About This Loan Planning Tool
A personal loan can look simple at first. Yet the final cost can change quickly. The rate, term, fees, and repayment cycle all matter. This calculator helps you test those moving parts in one place. It is built for St George style personal loan planning, but it stays flexible. You can enter your own rate and fee values. That keeps the estimate useful when products or offers change.
Why The Estimate Matters
Small loan changes can create large cost differences. A longer term may reduce each repayment. It can also increase total interest. A higher extra repayment may shorten the loan. It may also lower the interest bill. The schedule shows each period in detail. You can see interest, principal, fees, and balance movement. This makes the result easier to audit.
Useful Planning Inputs
The calculator supports weekly, fortnightly, and monthly payments. It can include establishment fees, account fees, balloon amounts, and interest-only months. These options help model many real borrowing cases. You can also add planned extra repayments. The tool then compares the main estimate with a no-extra case. This shows possible interest savings and time savings.
Reading The Results
Start with the regular repayment figure.
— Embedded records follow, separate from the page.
DFT results

When the Hf-Co-Sn compound HfCo₂Sn (Fm3̄m) (constrained to the TiCo₂Sn lattice) is calculated with rSCAN, the net spin moment is 0.5 Bohr magnetons per atom. In experiments on unstrained HfCo2Sn (Heusler, Fm-3m), the saturation moment per atom is 0.393 μB.

We ran MS0 on Zr3Co8In (P3m1) (spins ferromagnetic) and found that its net spin moment is 0.6 Bohr magnetons per atom.

When RbH3Cu2S2O10 (C2/m) is calculated with B3PW91 (remark: not the ground state), the net spin moment is 0.1 Bohr magnetons per atom.

We ran LDA (VWN) on the Fe-In compound Fe₃In (P6₃/mmc) (parallel magnetic moments) and found that its net spin moment is 1.6 Bohr magnetons per atom.

When the Fe-Cu-Al compound FeCuAl (P4/nmm) (parallel magnetic moments) is calculated with DFT-PBEsol, the net spin moment is 0.6 Bohr magnetons per atom.

When the Mn-Fe-Co-Ni compound MnFe₈Co₃Ni₄ (P4mm) is calculated with DFT-PBEsol (remark: doubtful), the net spin moment is 1.4 Bohr magnetons per atom.

When the copper cadmium tin oxide Cu₂CdSnO₄ (Imm2) is calculated with DFT-PBEsol (remark: not the ground state), the net spin moment is 0.1 Bohr magnetons per atom.

We ran DFT-PBEsol on the Fe-Pt-Pd-Ni compound Fe₅PtPdNi (Amm2) ((001) biaxial strain, ε_∥ = +1%, ε_⊥ = 0) and found that its net spin moment is 1.8 Bohr magnetons per atom.

We ran DFT-HSE06 on the gadolinium potassium selenide GdKSe₂ (R3̄m) (constrained to the GdTlSe₂ lattice) and found that its net spin moment is 1.8 Bohr magnetons per atom.

When the Co-Pt-Ni compound Co₅Pt₂Ni (R3m) is calculated with DFT-r2SCAN, the net spin moment is 1.3 Bohr magnetons per atom.

When C14H16Cu2N8S4 (P-1) (at 0.5 GPa) is calculated with PBEsol+SOC, the net spin moment is 0.0 Bohr magnetons per atom.

When the Pt-Fe-Co-Ni compound PtFe₂CoNi (P4mm) is calculated with HISS, the net spin moment is 1.9 Bohr magnetons per atom.

When the Zr-Co compound ZrCo₅ (F4̄3m) (-2.4% uniaxial deformation along [111]) is calculated with DFT-PBEsol, the net spin moment is 1.1 Bohr magnetons per atom.

When Fe4CoIn2 (R-3m) (+1.5% uniaxial strain along [0001]) is calculated with PBEsol+SOC, the net spin moment is 1.4 Bohr magnetons per atom.

When the Ta-Ru-Co-Ga compound TaRuCoGa (F4̄3m) ((111) biaxial strain, ε_∥ = +2%, ε_⊥ = 0) is calculated with HISS, the net spin moment is 0.2 Bohr magnetons per atom.

When MnRhAsO (Pmmn) (spins up-down-up-down) is calculated with DFT-PBEsol, the net spin moment is 0.0 Bohr magnetons per atom.

When BaRhSeO₆ (P312) is calculated with DFT-PBEsol, the net spin moment is 0.1 Bohr magnetons per atom.

We ran DFT-r2SCAN on the barium iron oxide Ba₂Fe₂O₅ (P4/mmm) (parallel magnetic moments) and found that its net spin moment is 1.0 Bohr magnetons per atom.

When MnCo2Fe8 (C2/m) is calculated with DFT-PBEsol, the net spin moment is 2.1 Bohr magnetons per atom.

When the niobium tin vanadium sulfide Nb₂SnVS₈ (Pmm2) is calculated with r2SCAN+D3(BJ) (remark: doubtful), the net spin moment is 0.2 Bohr magnetons per atom.

When the Ir-Co-Al compound Ir₂CoAl₄ (P4/mmm) (constrained to the Cu₂CoAl₄ lattice) is calculated with MS1, the net spin moment is 0.1 Bohr magnetons per atom.

We ran HSE12s on Co3Pd2Pt3 (P3m1) and found that its net spin moment is 1.0 Bohr magnetons per atom.

We ran DFT-PBEsol on Rb2PuO2Cl4 (C2/m) and found that its net spin moment is 0.2 Bohr magnetons per atom.

When the cobalt copper oxide CoCuO₄ (I4₁md) is calculated with DFT-PBEsol, the net spin moment is 0.3 Bohr magnetons per atom.

When the rubidium iron fluoride RbFeF₆ (R3̄m) (constrained to the RbRuF₆ lattice) is calculated with DFT-HSE06, the net spin moment is 0.4 Bohr magnetons per atom.

When the Fe-Co-Ni compound FeCo₁₀Ni (Pmm2) (P = 5 GPa) is calculated with HSEsol, the net spin moment is 1.8 Bohr magnetons per atom.

We ran BEEF-vdW on CrGeF4 (C2/c) (at 3 GPa) and found that its net spin moment is 0.7 Bohr magnetons per atom.

When the thallium nickel aluminum fluoride TlNiAlF₆ (P312) is calculated with mTASK, the net spin moment is 0.2 Bohr magnetons per atom.

We ran BEEF-vdW on the Ti-Fe-Co compound Ti₄FeCo₃ (P4/mmm) and found that its net spin moment is 0.3 Bohr magnetons per atom.

When TaNbVWTe8 (Cm) (+4.5% biaxial strain in the (100) plane) is calculated with DFT-HSE06, the net spin moment is 0.2 Bohr magnetons per atom.

When MnAu2Ga (Fm-3m) is calculated with rSCAN, the net spin moment is 1.1 Bohr magnetons per atom.

When FePdCu2 (I-4m2) is calculated with DFT-HSE06, the net spin moment is 0.9 Bohr magnetons per atom.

Then review total interest and total fees. These numbers show the estimated borrowing cost. Next, check the payoff table. Early rows usually show more interest. Later rows usually show more principal reduction. The chart makes that pattern easier to see. A falling balance line should move steadily toward zero. If a balloon is used, the final row may be larger.
Use With Care
This calculator gives estimates, not credit approval. Actual repayments can depend on lender rules. They can also depend on rate changes, repayment dates, credit checks, and fees. Use the export buttons to save your scenario. Then compare it with lender documents before making a decision. For serious choices, ask a qualified adviser. Keep each saved estimate dated. Rate offers, fees, and eligibility rules can move over time. A dated file helps you explain your assumptions later. It also helps compare several lenders in a calm way. You avoid relying on memory when reviewing choices again carefully next month.